Finding Shakespeare

 

Here’s a sentence you probably don’t hear very often: we’ve come back to the city that never sleeps for a good rest. After a whirlwind ten day visit to London, squeezing in more birthday parties, lunches, dinners, and communal dog walks than we’d normally manage in the course of two months, in addition to sorting out a small mountain of post, a rattling oven and a downstairs loo with a lacklustre flush, L1 and I returned to Manhattan happy but exhausted.

 

“It’s weird, isn’t it,” L1 said as we hauled our suitcases out of the lift on our floor. “Do you feel weird?”

 

“Very weird.”

 

“I wonder when it will stop feeling weird.”

 

I wonder that too. When does a transatlantic life begin to seem completely normal? When do you stop saying to yourself, as you land in each place, Gosh this is surreal, just this morning we were in …. I must ask my parents, who’ve been spending six months a year in each of Montreal and Sarasota for what feels like forever. Do they experience this kind of dislocation, this sense of weirdness? Or do they take it in their stride, rolling from one place to the other and back again with nary a second thought?

 

Our eighteen year old son had this advice to offer: really you’ve not been there very long, so of course it’s going to feel strange every time you go back. It’s like when I get back to uni after a weekend at home. Or like that first term at Epsom, when I arrived back at school on a Monday morning after a weekend at home, feeling shell shocked. But it will get easier. You’ll get used to it. Give it time.

 

So here’s another question for you: when did the eighteen year old son get so wise? And when did our children start advising us, rather than it always being the other way around? Age sixteen? Seventeen? Eighteen? It seems to have happened without our noticing, and now I find I solicit the advice of our three all the time. It’s marvellous not to have to always be the one with the answers. And I can’t tell you how fantastic it is that the two girls have taken over the shared parenting of the boy. Whenever I have some tricky issue to discuss with him, or something to admonish him for, one of the of the girls will say already done that, or got that covered mum. It’s such a blessed relief. And I’m sure they manage to dole out their advice in a far more eighteen-year-old friendly way than we could ever manage.

 

But back to the business of this transatlantic life. It’s not half as unusual as I might once have imagined. I’ve been befriended by one woman who’s been making the journey back to England once every ten days for the past five years.

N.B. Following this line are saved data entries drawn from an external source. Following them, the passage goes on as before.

Relaxed surfaces of Rb2Lu2Ti3O10 (Pbca)

Miller indices refer to the conventional cell with roughly a = 30.9 Å, b = 5.3 Å, c = 5.4 Å. A slab's termination, or an adsorbate's site, needn't be the most stable one. Unless it was free, the lattice is the bulk crystal's, which may come from another functional.

A (100) slab (8 Lu, 40 O, 8 Rb and 12 Ti atoms), relaxed in r2SCAN:
68
Lattice="5.2869 0 0 0 5.4227 0 0 0 44.2488" pbc="T T F"
Rb 2.751 2.631 7.939
Rb 5.179 5.342 7.939
O 0.18 2.621 8.556
O 2.463 5.333 8.556
Ti 5.244 2.659 10.281
Ti 2.686 5.37 10.281
O 3.641 1.672 10.398
O 4.29 4.383 10.398
O 1.103 1.153 10.963
O 1.54 3.865 10.963
Lu 2.543 2.375 12.291
Lu 0.101 5.086 12.291
O 3.28 0.231 12.616
O 4.65 2.942 12.616
O 1.076 1.117 13.828
O 1.568 3.829 13.828
Ti 2.644 0.002 14.394
Ti 5.286 2.714 14.394
O 3.717 1.596 14.959
O 4.213 4.308 14.959
O 0.635 2.48 16.172
O 2.009 5.192 16.172
Lu 5.19 0.337 16.499
Lu 2.74 3.049 16.499
O 3.749 1.559 17.825
O 4.181 4.27 17.825
O 1.006 1.048 18.389
O 1.637 3.759 18.389
Ti 2.604 0.053 18.509
Ti 0.039 2.764 18.509
O 2.832 0.086 20.237
O 5.098 2.797 20.237
Rb 0.122 0.07 20.849
Rb 2.521 2.781 20.849
Rb 2.766 0.07 23.399
Rb 5.164 2.781 23.399
O 0.189 0.086 24.012
O 2.455 2.797 24.012
Ti 5.248 0.053 25.74
Ti 2.683 2.764 25.74
O 3.65 1.048 25.859
O 4.28 3.759 25.859
O 1.106 1.559 26.424
O 1.537 4.27 26.424
Lu 2.546 0.337 27.75
Lu 0.097 3.049 27.75
O 3.278 2.48 28.076
O 4.652 5.192 28.076
O 1.074 1.596 29.289
O 1.569 4.308 29.289
Ti 0.001 0.002 29.855
Ti 2.642 2.714 29.855
O 3.719 1.117 30.42
O 4.211 3.829 30.42
O 0.636 0.231 31.633
O 2.007 2.942 31.633
Lu 5.186 2.375 31.958
Lu 2.744 5.086 31.958
O 3.747 1.153 33.286
O 4.184 3.865 33.286
O 0.997 1.672 33.851
O 1.646 4.383 33.851
Ti 2.601 2.659 33.968
Ti 0.043 5.37 33.968
O 2.824 2.621 35.693
O 5.107 5.333 35.693
Rb 0.107 2.631 36.309
Rb 2.536 5.342 36.309

A (111) slab (24 Lu, 120 O, 24 Rb and 36 Ti atoms), relaxed in r2SCAN with the first 82 atoms held:
204
Lattice="7.5734 0 0 3.6907 31.1172 0 0 0 28.8232" pbc="T T F"
O 1.886 10.54 12.127
Lu 3.766 11.878 12.113
O 8.109 26.101 12.104
Lu 6.229 27.396 12.441
Lu 5.843 0.514 12.486
O 1.837 13.384 12.474
O 8.158 28.945 12.455
Lu 1.92 0.497 12.625
O 6.312 14.51 12.592
Lu 9.88 27.379 12.579
O 3.683 30.066 12.611
O 6.263 17.354 12.939
O 7.615 1.793 12.961
O 4.561 2.355 13.009
Lu 4.384 16.016 12.953
O 9.317 17.911 13.029
Lu 8.035 15.999 13.091
Rb 2.267 4.81 13.183

Relaxed structures from a DFT study of MoO2Cl2 adsorbed on Si0.5Ge0.5(100)-(2×1), with one Cl on each dimer atom

They can include metastable forms and reference structures, such as a clean host or a free molecule. Learned potentials proposed many of the starting structures, and made any amorphous part.

A slab (Cl10Ge28H16MoO2Si28), relaxed in r2SCAN+rVV10 with the first 32 atoms held:
85
Lattice="11.0667 0 0 0 11.0667 0 0 0 32" pbc="T T F"
H 3.596 0.844 5.008
H 9.13 0.837 5.006
H 4.705 1.918 5.013
H 10.255 1.961 5.027
H 0.814 3.579 5.035
H 6.37 3.603 5.013
H 1.926 4.693 5.019
H 7.489 4.716 5.039
H 9.122 6.337 5.039
H 3.593 6.367 5
H 4.722 7.495 5.027
H 10.248 7.492 5.04
H 0.82 9.111 5.042
H 6.348 9.117 5.04
H 1.931 10.231 5.012
H 7.464 10.232 5.009
Ge 2.767 0 5.954
Ge 8.3 0 5.954
Si 0 2.767 5.954
Ge 5.533 2.767 5.954
Ge 2.767 5.533 5.954
Si 8.3 5.533 5.954
Si 0 8.3 5.954
Si 5.533 8.3 5.954
Si 1.383 1.383 7.337
Ge 6.917 1.383 7.337
Si 4.15 4.15 7.337
Ge 9.683 4.15 7.337
Si 1.383 6.917 7.337
Si 6.917 6.917 7.337
Ge 4.15 9.683 7.337
Ge 9.683 9.683 7.337
Si 2.728 2.804 8.67
Si 0.054 5.51 8.693
Ge 5.538 5.529 8.719
Ge 2.756 8.273 8.732
Si 8.258 8.305 8.681
Si 5.544 11.054 8.712
Ge 11.063 0.046 8.755
Ge 8.324 2.745 8.783
Ge 4.12 1.392 10
Ge 9.667 6.896 9.97
Si 1.398 9.695 10.04
Si 1.371 4.124 10.124
Si 6.931 4.162 10.075
Si 9.707 1.402 10.217
Ge 4.165 6.915 10.211
Ge 6.903 9.673 10.155
Ge 11.055 8.319 11.347
Ge 5.529 2.786 11.41
Si 8.298 5.542 11.359
Si 2.762 11.044 11.354
Ge 8.325 0.006 11.624
Si 0.032 2.765 11.561
Ge 2.737 5.482 11.604
Si 5.539 8.308 11.62
Si 1.43 1.279 12.797
Si 6.986 6.849 12.815
Si 4.096 9.767 12.829
Ge 9.653 4.228 12.86
Ge 1.294 6.965 12.901
Si 9.771 9.624 12.871
Ge 6.83 1.429 12.969
Ge 4.213 4.105 13.002
Si 5.011 0.416 14.143
Ge 3.237 2.153 14.122
Si 6.065 5.134 14.133
Si 10.556 6.04 14.135
Ge 8.823 7.78 14.074
Ge 2.244 8.876 14.081
Si 0.472 10.595 14.062
Ge 7.779 3.341 14.174
Cl 2.274 2.612 16.034
Cl 5.656 5.978 15.959
Cl 5.566 10.749 15.971
Cl 10.999 11.054 15.983
Cl 11.034 5.589 16.072
Cl 8.349 8.332 16.111
Cl 2.718 8.394 16.138
Cl 8.47 2.877 16.167
O 5.291 2.887 16.323
Mo 4.869 3.079 17.954
Cl 3.496 4.809 18.399
Cl 4.078 1.172 18.835
O 6.299 3.402 18.755

A slab (Cl10Ge28H16MoO2Si28), relaxed in r2SCAN+rVV10 with the first 32 atoms held:
85
Lattice="11.0667 0 0 0 11.0667 0 0 0 32" pbc="T T F"
H 3.596 0.844 5.008
H 9.13 0.837 5.006
H 4.705 1.918 5.013
H 10.255 1.961 5.027
H 0.814 3.579 5.035
H 6.37 3.603 5.013
H 1.926 4.693 5.019
H 7.489 4.716 5.039
H 9.122 6.337 5.039
H 3.593 6.367 5
H 4.722 7.495 5.027
H 10.248 7.492 5.04
H 0.82 9.111 5.042
H 6.348 9.117 5.04
H 1.931 10.231 5.012
H 7.464 10.232 5.009
Ge 2.767 0 5.954
Ge 8.3 0 5.954
Si 0 2.767 5.954
Ge 5.533 2.767 5.954
Ge 2.767 5.533 5.954
Si 8.3 5.533 5.954
Si 0 8.3 5.954
Si 5.533 8.3 5.954
Si 1.383 1.383 7.337
Ge 6.917 1.383 7.337
Si 4.15 4.15 7.337
Ge 9.683 4.15 7.337
Si 1.383 6.917 7.337
Si 6.917 6.917 7.337
Ge 4.15 9.683 7.337
Ge 9.683 9.683 7.337
Si 2.729 2.803 8.67
Si 0.055 5.51 8.693
Ge 5.538 5.529 8.719
Ge 2.757 8.273 8.731
Si 8.256 8.306 8.679
Si 5.544 11.055 8.713
Ge 11.064 0.046 8.756
Ge 8.323 2.745 8.782
Ge 4.118 1.391 10.003
Ge 9.666 6.897 9.966
Si 1.4 9.695 10.041
Si 1.373 4.124 10.123
Si 6.929 4.16 10.075
Si 9.706 1.402 10.216
Ge 4.165 6.917 10.211
Ge 6.902 9.673 10.157
Ge 11.054 8.319 11.344
Ge 5.528 2.785 11.415
Si 8.297 5.544 11.353
Si 2.765 11.04 11.36
Ge 8.324 0.006 11.624
Si 0.031 2.765 11.557
Ge 2.739 5.483 11.603
Si 5.538 8.309 11.623
Si 1.425 1.278 12.795
Ge 9.655 4.234 12.849
Si 6.987 6.847 12.814
Si 4.101 9.767 12.841
Ge 1.293 6.966 12.899
Si 9.773 9.624 12.868
Ge 6.826 1.423 12.974
Ge 4.212 4.111 13.006
Ge 3.235 2.152 14.11
Si 6.068 5.134 14.14
Si 10.555 6.041 14.134
Ge 8.823 7.783 14.071
Ge 2.244 8.872 14.082
Si 0.473 10.591 14.064
Si 5.003 0.424 14.16
Ge 7.786 3.338 14.16
Cl 2.302 2.556 16.043
Cl 5.66 6.011 15.96
Cl 5.476 10.827 16.034
Cl 10.998 11.039 15.986
Cl 8.534 2.829 16.123
Cl 11.032 5.58 16.069
Cl 2.708 8.369 16.135
Cl 8.332 8.355 16.099
O 5.327 2.961 16.273
Mo 4.883 3.237 17.887
Cl 3.344 4.837 18.308
O 4.383 1.774 18.523
Cl 6.714 3.83 19.03

A slab (Cl10Ge28H16MoO2Si28), relaxed in r2SCAN+rVV10 with the first 32 atoms held:
85
Lattice="11.0667 0 0 0 11.0667 0 0 0 32" pbc="T T F"
H 3.596 0.844 5.008
H 9.13 0.837 5.006
H 4.705 1.918 5.013
H 10.255 1.961 5.027
H 0.814 3.579 5.035
H 6.37 3.603 5.013
H 1.926 4.693 5.019
H 7.489 4.716 5.039
H 9.122 6.337 5.039
H 3.593 6.367 5
H 4.722 7.495 5.027
H 10.248 7.492 5.04
H 0.82 9.111 5.042
H 6.348 9.117 5.04
H 1.931 10.231 5.012
H 7.464 10.232 5.009
Ge 2.767 0 5.954
Ge 8.3 0 5.954
Si 0 2.767 5.954
Ge 5.533 2.767 5.954
Ge 2.767 5.533 5.954
Si 8.3 5.533 5.954
Si 0 8.3 5.954
Si 5.533 8.3 5.954
Si 1.383 1.383 7.337
Ge 6.917 1.383 7.337
Si 4.15 4.15 7.337
Ge 9.683 4.15 7.337
Si 1.383 6.917 7.337
Si 6.917 6.917 7.337
Ge 4.15 9.683 7.337
Ge 9.683 9.683 7.337
Si 2.729 2.803 8.671
Si 0.055 5.51 8.693
Ge 5.538 5.529 8.719
Ge 2.757 8.273 8.731
Si 8.257 8.306 8.679
Si 5.544 11.055 8.713
Ge 11.064 0.045 8.755
Ge 8.323 2.745 8.782
Ge 4.118 1.392 10.004
Ge 9.666 6.898 9.965
Si 1.401 9.696 10.041
Si 1.373 4.124 10.124
Si 6.929 4.16 10.076
Si 9.706 1.402 10.216
Ge 4.166 6.917 10.211
Ge 6.903 9.673 10.157
Ge 11.055 8.319 11.344
Ge 5.527 2.786 11.416
Si 8.297 5.545 11.352
Si 2.765 11.041 11.361
Ge 8.325 0.006 11.624
Si 0.032 2.765 11.557
Ge 2.739 5.483 11.604
Si 5.539 8.309 11.623
Si 1.425 1.278 12.797
Ge 9.655 4.234 12.848
Si 6.988 6.847 12.814
Si 4.102 9.767 12.841
Ge 1.294 6.966 12.899
Si 9.773 9.624 12.868
Ge 6.827 1.424 12.974
Ge 4.212 4.111 13.008
Ge 3.237 2.151 14.112
Si 6.07 5.135 14.14
Si 10.555 6.04 14.133
Ge 8.823 7.783 14.072
Ge 2.245 8.873 14.082
Si 0.474 10.591 14.065
Si 5.004 0.425 14.159
Ge 7.787 3.338 14.159
Cl 5.661 6.02 15.957
Cl 5.476 10.832 16.035
Cl 10.999 11.037 15.987
Cl 2.312 2.544 16.05
Cl 8.54 2.82 16.119
Cl 11.034 5.577 16.068
Cl 2.709 8.37 16.135
Cl 8.333 8.356 16.101
O 5.337 2.973 16.265
Mo 4.902 3.264 17.88
Cl 3.344 4.848 18.29
O 4.419 1.804 18.532
Cl 6.734 3.889 19.008

A slab (Cl10Ge28H16MoO2Si28), relaxed in r2SCAN+rVV10 with the first 32 atoms held:
85
Lattice="11.0667 0 0 0 11.0667 0 0 0 32" pbc="T T F"
H 3.596 0.844 5.008
H 9.13 0.837 5.006
H 4.705 1.918 5.013
H 10.255 1.961 5.027
H 0.814 3.579 5.035
H 6.37 3.603 5.013
H 1.926 4.693 5.019
H 7.489 4.716 5.039
H 9.122 6.337 5.039
H 3.593 6.367 5
H 4.722 7.495 5.027
H 10.248 7.492 5.04
H 0.82 9.111 5.042
H 6.348 9.117 5.04
H 1.931 10.231 5.012
H 7.464 10.232 5.009
Ge 2.767 0 5.954
Ge 8.3 0 5.954
Si 0 2.767 5.954
Ge 5.533 2.767 5.954
Ge 2.767 5.533 5.954
Si 8.3 5.533 5.954
Si 0 8.3 5.954
Si 5.533 8.3 5.954
Si 1.383 1.383 7.337
Ge 6.917 1.383 7.337
Si 4.15 4.15 7.337
Ge 9.683 4.15 7.337
Si 1.383 6.917 7.337
Si 6.917 6.917 7.337
Ge 4.15 9.683 7.337
Ge 9.683 9.683 7.337
Si 2.724 2.81 8.665
Si 0.046 5.516 8.698
Ge 5.532 5.535 8.716
Ge 2.752 8.28 8.736
Si 8.261 8.3 8.684
Si 5.552 11.046 8.707
Ge 0.002 0.04 8.757
Ge 8.331 2.741 8.78
Ge 4.12 1.389 9.971
Ge 9.662 6.897 9.994
Si 1.367 4.134 10.123
Si 6.932 4.163 10.054
Si 1.397 9.696 10.064
Si 9.715 1.395 10.215
Ge 4.161 6.924 10.213
Ge 6.909 9.663 10.16
Ge 5.536 2.774 11.362
Si 8.268 5.539 11.367
Ge 11.056 8.314 11.386
Si 2.78 11.063 11.35
Si 0.034 2.767 11.555
Ge 2.722 5.503 11.604
Si 5.539 8.306 11.631
Ge 8.348 11.051 11.623
Si 1.446 1.295 12.794
Ge 9.648 4.23 12.84
Si 4.101 9.782 12.826
Ge 6.838 1.415 12.917
Ge 4.217 4.101 12.928
Si 6.972 6.846 12.851
Si 9.778 9.612 12.921
Ge 1.293 6.973 12.96
Si 5.017 0.454 14.116
Ge 3.27 2.181 14.099
Ge 7.76 3.325 14.121
Si 6.039 5.087 14.117
Ge 8.802 7.769 14.127
Ge 2.271 8.902 14.113
Si 0.467 10.653 14.086
Si 10.538 6.009 14.161
Cl 10.843 0.451 15.818
Cl 10.995 5.273 16.015
Cl 3.191 8.289 16.002
Cl 5.499 11.056 16.049
Cl 2.738 2.65 16.145
Cl 5.574 5.547 16.056
Cl 8.079 8.309 16.092
Cl 8.193 2.868 16.19
O 0.16 8.431 16.372
Mo 0.571 8.563 18.008
Cl 1.783 10.398 18.475
Cl 1.552 6.698 18.788
O 10.19 8.721 18.828

A slab (Cl10Ge28H16MoO2Si28), relaxed in r2SCAN+rVV10 with the first 32 atoms held:
85
Lattice="11.0667 0 0 0 11.0667 0 0 0 32" pbc="T T F"
H 3.596 0.844 5.008
H 9.13 0.837 5.006
H 4.705 1.918 5.013
H 10.255 1.961 5.027
H 0.814 3.579 5.035
H 6.37 3.603 5.013
H 1.926 4.693 5.019
H 7.489 4.716 5.039
H 9.122 6.337 5.039
H 3.593 6.367 5
H 4.722 7.495 5.027
H 10.248 7.492 5.04
H 0.82 9.111 5.042
H 6.348 9.117 5.04
H 1.931 10.231 5.012
H 7.464 10.232 5.009
Ge 2.767 0 5.954
Ge 8.3 0 5.954
Si 0 2.767 5.954
Ge 5.533 2.767 5.954
Ge 2.767 5.533 5.954
Si 8.3 5.533 5.954
Si 0 8.3 5.954
Si 5.533 8.3 5.954
Si 1.383 1.383 7.337
Ge 6.917 1.383 7.337
Si 4.15 4.15 7.337
Ge 9.683 4.15 7.337
Si 1.383 6.917 7.337
Si 6.917 6.917 7.337
Ge 4.15 9.683 7.337
Ge 9.683 9.683 7.337
Si 2.724 2.81 8.667
Si 0.048 5.518 8.697
Ge 5.533 5.534 8.717
Ge 2.751 8.279 8.74
Si 8.26 8.297 8.683
Si 5.544 11.045 8.704
Ge 0.007 0.038 8.757
Ge 8.333 2.743 8.777
Ge 4.11 1.38 9.976
Ge 9.665 6.898 9.995
Si 1.38 4.149 10.122
Si 6.935 4.161 10.056
Si 1.397 9.695 10.072
Ge 6.888 9.651 10.149
Si 9.724 1.404 10.207
Ge 4.152 6.912 10.216
Ge 5.529 2.774 11.354
Si 8.277 5.537 11.37
Ge 11.061 8.31 11.393
Si 2.772 11.06 11.374
Si 0.051 2.784 11.544
Ge 2.727 5.502 11.636
Si 5.521 8.293 11.635
Ge 8.334 11.049 11.573
Si 1.443 1.324 12.809
Ge 9.677 4.239 12.843
Ge 6.838 1.398 12.876
Si 6.966 6.837 12.85
Si 9.748 9.636 12.876
Si 4.09 9.761 12.852
Ge 4.229 4.086 12.959
Ge 1.3 6.987 13.001
Si 0.42 10.677 14.037
Si 5.052 0.421 14.104
Ge 3.304 2.141 14.119
Ge 7.819 3.263 14.088
Si 6.112 5.027 14.115
Ge 8.793 7.791 14.082
Ge 2.196 8.985 14.133
Si 10.517 6.044 14.173
Cl 3.132 5.816 15.365
O 5.842 5.308 15.706
Cl 10.925 0.186 15.919
Cl 5.606 10.993 16.009
Cl 8.301 2.77 16.136
Cl 10.832 5.529 16.125
Cl 8.165 8.264 16.099
Cl 2.849 2.499 16.213
Cl 2.603 8.934 16.259
Mo 4.666 5.629 17.146
O 5.124 7.155 17.585
Cl 2.786 5.381 18.428
Cl 5.788 4.169 18.457

W -0.756 10.923 12.63
W 7.758 0.5 12.669
W -0.212 2.73 12.653
W 7.559 3.253 12.663
W 9.999 4.377 12.723
W 7.318 6.055 12.747
W 2.5 1.111 12.757
W 1.884 9.221 12.811
C 9.412 0.251 14.308
H 4.232 10.886 14.507
H 2.773 1.484 14.639
C 8.959 3.751 14.637
H 7.911 3.291 14.706
H 9.953 1.106 14.789
H -0.513 3.038 14.892
N 7.259 6.089 15.139
H 9.539 2.989 15.174
H 5.158 5.854 15.182
H -2.643 7.193 15.221
N 1.924 9.289 15.194
H -3.515 9.669 15.189
H -0.599 1.287 15.298
H 6.288 7.95 15.342
H 8.055 8.043 15.321
H 6.074 4.35 15.355
H 2.677 7.329 15.418
H 3.918 8.589 15.419
H -0.183 9.531 15.383
H 5.941 0.499 15.488
H 4.254 3.097 15.491
H 0.396 7.863 15.487
C 6.05 5.399 15.639
Si 2.299 11.016 15.643
C -0.434 2.278 15.718
Si 8.745 5.229 15.737
C 7.208 7.462 15.683
C 2.914 8.339 15.767
C 0.612 8.896 15.775
H 6.872 10.344 15.844
H -1.845 5.857 16.021
C -2.781 6.425 15.992
Si 2.148 1.343 16.068
H 1.075 4.471 16.134
H -2.274 10.596 16.055
C 6.781 0.498 16.183
C -3.277 10.175 16.151
H 7.105 1.539 16.288
N 0.822 2.379 16.399
H -1.273 2.525 16.389
N -4.229 11.207 16.481
C 4.339 2.93 16.57
H 5.967 5.488 16.73
H 5.391 2.735 16.804
H 7.212 7.449 16.783
C -5.564 10.719 16.752
C 1.029 3.718 16.935
H 2.883 8.359 16.863
H 0.636 8.963 16.873
H -3.263 9.401 16.93
N 3.518 1.814 16.973
H -2.907 6.93 16.957
H 4.345 10.515 17.031
H 4.058 3.867 17.077
H 12.752 0.041 17.187
H 6.449 0.15 17.167
C 3.374 10.989 17.191
H 9.545 0.557 17.488
H 1.948 3.763 17.514
H 7.64 3.803 17.505
C 8.396 4.592 17.48
H 7.424 9.896 17.475
H 0.194 3.977 17.598
H 9.325 4.168 17.875
H 2.886 10.495 18.035
H 8.088 5.38 18.172
C 3.641 1.49 18.38
H 3.036 0.615 18.619
H 4.687 1.272 18.628
H 3.318 2.321 19.027

A slab (C16H47N5Si3W84), relaxed in r2SCAN+rVV10 with the first 42 atoms held:
155
Lattice="12.9382 0 0 -5.9863 11.47 0 0 0 25" pbc="T T F"
W 3.862 0.273 6
W 11.586 0.819 6
W 6.373 1.365 6
W 1.159 1.912 6
W 8.883 2.458 6
W 3.669 3.004 6
W -1.545 3.55 6
W 6.179 4.096 6
W 0.965 4.643 6
W 8.69 5.189 6
W 3.476 5.735 6
W -1.738 6.281 6
W 5.986 6.827 6
W 0.772 7.374 6
W 8.497 7.92 6
W 3.283 8.466 6
W -1.931 9.012 6
W 5.793 9.558 6
W 0.579 10.104 6
W -4.635 10.651 6
W 3.09 11.197 6
W 0 0 8.235
W 7.724 0.546 8.235
W 2.51 1.092 8.235
W 10.235 1.639 8.235
W 5.021 2.185 8.235
W -0.193 2.731 8.235
W 7.531 3.277 8.235
W 2.317 3.823 8.235
W 10.042 4.37 8.235
W 4.828 4.916 8.235
W -0.386 5.462 8.235
W 7.338 6.008 8.235
W 2.124 6.554 8.235
W -3.09 7.101 8.235
W 4.635 7.647 8.235
W -0.579 8.193 8.235
W 7.145 8.739 8.235
W 1.931 9.285 8.235
W -3.283 9.832 8.235
W 4.441 10.378 8.235
W -0.772 10.924 8.235
W -1.557 3.558 10.44
W 5.803 9.546 10.444
W 3.872 0.272 10.466
W 11.591 0.825 10.477
W 6.368 1.377 10.466
W 1.175 1.926 10.491
W 8.884 2.459 10.482
W 3.659 2.988 10.483
W 6.184 4.111 10.475
W 0.954 4.631 10.487
W 8.678 5.184 10.486
W 3.466 5.714 10.476
W -1.74 6.266 10.475
W 5.978 6.827 10.467
W 0.779 7.389 10.475
W 8.49 7.902 10.466
W 3.281 8.468 10.48
W -1.93 9.017 10.46
W 0.585 10.11 10.491
W -4.627 10.668 10.461
W 3.073 11.182 10.472
W 10.252 1.619 12.606
W 5.06 2.171 12.607
W 4.824 4.916 12.602
W -0.405 5.472 12.62
W 2.113 6.57 12.602
W -3.09 7.095 12.608
W 4.603 7.657 12.611
W -0.591 8.194 12.618
W 7.131 8.758 12.588
W -3.272 9.805 12.587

And this week, thanks to an invite from my friend E (herself an experienced transatlantic hopper), I had coffee with eight New York dwelling women, half of whom spend much of their time flying back and forth across the ocean. One woman spends all of her time actually on the ocean. She lives on something called The World, which is sort of like an apartment building crossed with a cruise liner. The hundred or so residents make a plan for the year, deciding where they want to go and how long they want to stay there. Then they set sail, making temporary homes in their chosen ports. The woman said that this year they’d spent five weeks living in the Antarctic, in addition to doing long stints in India, Australia, and parts of South America. She flies back to New York for board meetings. I wonder if she also flies back for a rest.

 

 

The place where we all met for coffee was the wonderfully eccentric Shakespeare and Co, a purveyor of new and second-hand books which is also part coffee shop, part library and part printing press. (Who said the Upper East Side was dull?) The two original Shakespeare and Co establishments were in Paris, the first one opened by the American Sylvia Beach in 1919. It served as a gathering place for the likes of Ernest Hemingway, Ezra Pound and James Joyce, but was closed in 1941 during the German occupation and never reopened. The second Parisian Shakespeare and Co, modelled on Beach’s shop, was opened by another American, George Whitman, in 1951, and continues to serve as a purveyor of new and second hand books, an antiquarian bookseller and a free reading library for the public.

 

The continued existence of Shakepeare and Co on both the Upper East Side and the Left Bank is a heartening reminder that there is, after all, life beyond and after Amazon. The New York shop isn’t related to its Paris counterparts in any way but by name, but I like to think of it as being inspired by them. I also like to think about the spirits of Hemingway, Pound and Joyce wafting around there, lending a small amount of their erudition to all who sit at the little round tables and write, listening to Bach and Mendel, ordering cortado after cortado just to be able to stay long enough to finish a chapter.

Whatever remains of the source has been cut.